→ QUESTIONS TO ANSWER
(a) Using the notes on 1 Corinthians below, explain in one or two sentences why the letter's two popularly-known texts are said to owe a certain debt to the common rhetoric of the time.
(b) According to the notes on 1 Corinthians, which chapter's discussion is a foundational text for the doctrine of scandal in the Roman Catholic church?

→ SOURCE EXTRACT
──────

Thoughts on 1 Cor

The first letter to the Corinthians contains two popularly-known texts: its paean on love in chapter 13, and its analogy of the body with many parts in chapter 12. (Interestingly, both these texts owe a certain debt to the common rhetoric of the time: praises of particular virtues were a common Stoic theme, and the analogy of the body for a community was a common trope of the time.) It contains two texts that are historically significant: the earliest surviving creed (15:3-5) and institution narrative of the Lord’s Supper (11:23-25). The warnings against misuse of the Lord’s Supper are important liturgical texts in some Protestant traditions that repeat these texts and leave the question of communion up to the recipient’s conscience, rather than stating explicit rules about who may and may not commune.

In its section on church order, it includes two texts that are problematic for women in the church (head covering, don’t speak). The discussion of eating meat offered to idols in chapter 8 is a foundational text for the doctrine of scandal in the Roman Catholic church, and the discussion of the proper uses of Christian freedom has also been influential, similar to the related text in Galatians.

──────

→ EXTRACTED ENTRIES
Estimates for ideal, clean interfaces

Calculations on TiC(100) on a Nb$_{2}$B$_{3}$(010) substrate with ML-r²SCAN+rVV10 yield a work of separation of 3.42 J/m².

With ML-r²SCAN+rVV10, we obtain for CrB(010) on a CoPt(001) substrate a work of separation of 5.56 J/m².

Calculations on TaS$_{2}$(0001) on a Sr$_{3}$P$_{4}$(010) substrate with ML-r²SCAN+rVV10 (remark: this method failed a lab check: work of separation) yield a work of separation of 1.04 J/m².

Calculations on Pmc21 AlInN2(010) [wurtzite (10-10)] on I41/amd CaCrO4(110) with ML-r²SCAN+rVV10 yield a work of separation of 0.92 J/m².

With ML-r²SCAN+rVV10, we obtain for LiGa(111) on a RuO$_{2}$(100) substrate a work of separation of 2.6 J/m².

With ML-r²SCAN+rVV10, we obtain for GaP(110) on a Si$_{2}$N$_{2}$O(110) substrate a work of separation of 1 J/m².

Calculations on polar orthorhombic ZrO$_{2}$(100) on a MgTe$_{2}$(100) substrate with ML-r²SCAN+rVV10 yield a work of separation of 0.64 J/m².

With ML-r²SCAN+rVV10, we obtain for Zr$_{5}$Si$_{3}$(10$\bar{1}$0) on a Ta$_{3}$Al$_{2}$C(110) substrate a work of separation of 3.7 J/m².

With ML-r²SCAN+rVV10, we obtain for tetragonal BaS3(001) covered by tetragonal K2PtCl4(001) a work of separation of 0.22 J/m².

Calculations on CaBr$_{2}$(110) on a zinc-blende BN(110) substrate with ML-r²SCAN+rVV10 yield a work of separation of 0.25 J/m².

With ML-r²SCAN+rVV10, we obtain for AlAs(111)B on a Nd$_{2}$O$_{3}$(0001) substrate a work of separation of 1.33 J/m².

With ML-r²SCAN+rVV10, we obtain for Pt$_{2}$Si$_{3}$(0001) on a La$_{4}$O$_{4}$Se$_{3}$(100) substrate (remark: this method failed a lab check: work of separation) a work of separation of 1.09 J/m².

Calculations on Im-3m Mo(110) on Ccce AuSn4(001) with ML-r²SCAN+rVV10 yield a work of separation of 2.93 J/m².

With ML-r²SCAN+rVV10, we obtain for Pm-3n W(100) on Pm-3m MgAu(110) a work of separation of 3.14 J/m².

With ML-r²SCAN+rVV10, we obtain for HfGeO$_{4}$(001) (scheelite structure) with a Sr(111) overlayer (remark: this method failed a lab check: a work of adhesion's change between two substrates) a work of separation of 2.33 J/m².

Calculations on Fm-3m NiSi2(110) on Cmcm YGe3(010) with ML-r²SCAN+rVV10 yield a work of separation of 2.41 J/m².

With ML-r²SCAN+rVV10, we obtain for Ni$_{3}$Sn$_{4}$(20$\bar{1}$) on a Ti$_{2}$GaN(0001) substrate a work of separation of 3.77 J/m².

Calculations on Ag$_{3}$Sn(021) on a Ti$_{5}$Te$_{4}$(110) substrate with ML-r²SCAN+rVV10 yield a work of separation of 0.85 J/m².

With ML-r²SCAN+rVV10, we obtain for CoGa$_{3}$(001) on a HoMg(100) substrate a work of separation of 3.17 J/m².

With ML-r²SCAN+rVV10, we obtain for AuZn(110) on a β-Co(110) substrate a work of separation of 3.22 J/m².

With ML-r²SCAN+rVV10, we obtain for Pm-3m NdHg(111) on P-3m1 Ta2C(01-11) a work of separation of 2.38 J/m².

Calculations on Nb$_{5}$N$_{6}$(10$\bar{1}$2) on a TiSe(10$\bar{1}$0) substrate with ML-r²SCAN+rVV10 yield a work of separation of 1.29 J/m².

With ML-r²SCAN+rVV10, we obtain for ScPt(110) on a NaBr(110) substrate (remark: this method failed a lab check: work of separation) a work of separation of 0.65 J/m².

Calculations on KBiS$_{2}$(11$\bar{2}$0) on a Cu$_{2}$CdGeTe$_{4}$(110) substrate with ML-r²SCAN+rVV10 yield a work of separation of 0.71 J/m².

With ML-r²SCAN+rVV10, we obtain for A15 W(100) on a MnAs(10$\bar{1}$1) substrate a work of separation of 3.56 J/m².

Calculations on Li$_{3}$N(10$\bar{1}$0) on a GaS(0001) substrate with ML-r²SCAN+rVV10 yield a work of separation of 0.41 J/m².

With ML-r²SCAN+rVV10, we obtain for GeS$_{2}$(001) on a CsN$_{3}$(100) substrate a work of separation of 0.24 J/m².

With ML-r²SCAN+rVV10, we obtain for P63/mmc Cr2AlC(0001) on Pnma LaFeO3(110) (remark: this method failed a lab check: work of separation) a work of separation of 2.1 J/m².

Calculations on LuPd(111) on a CuAu$_{3}$(111) substrate with ML-r²SCAN+rVV10 yield a work of separation of 3.2 J/m².

With ML-r²SCAN+rVV10, we obtain for Hf(0001) on a TiGe$_{2}$(001) substrate a work of separation of 3.75 J/m².

Calculations on Fm-3m YPo(100) on Pm-3m VTc(100) with ML-r²SCAN+rVV10 yield a work of separation of 2.46 J/m².

Calculations on body-centered cubic W(110) on a Ho(10$\bar{1}$0) substrate with ML-r²SCAN+rVV10 yield a work of separation of 3.56 J/m².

──────

→ COMPLETED EXERCISE
(a) Praises of particular virtues, like the paean on love in chapter 13, were a common Stoic theme. The analogy of the body for a community, found in chapter 12, was a common trope of the time.

(b) Chapter 8, with its discussion of eating meat offered to idols.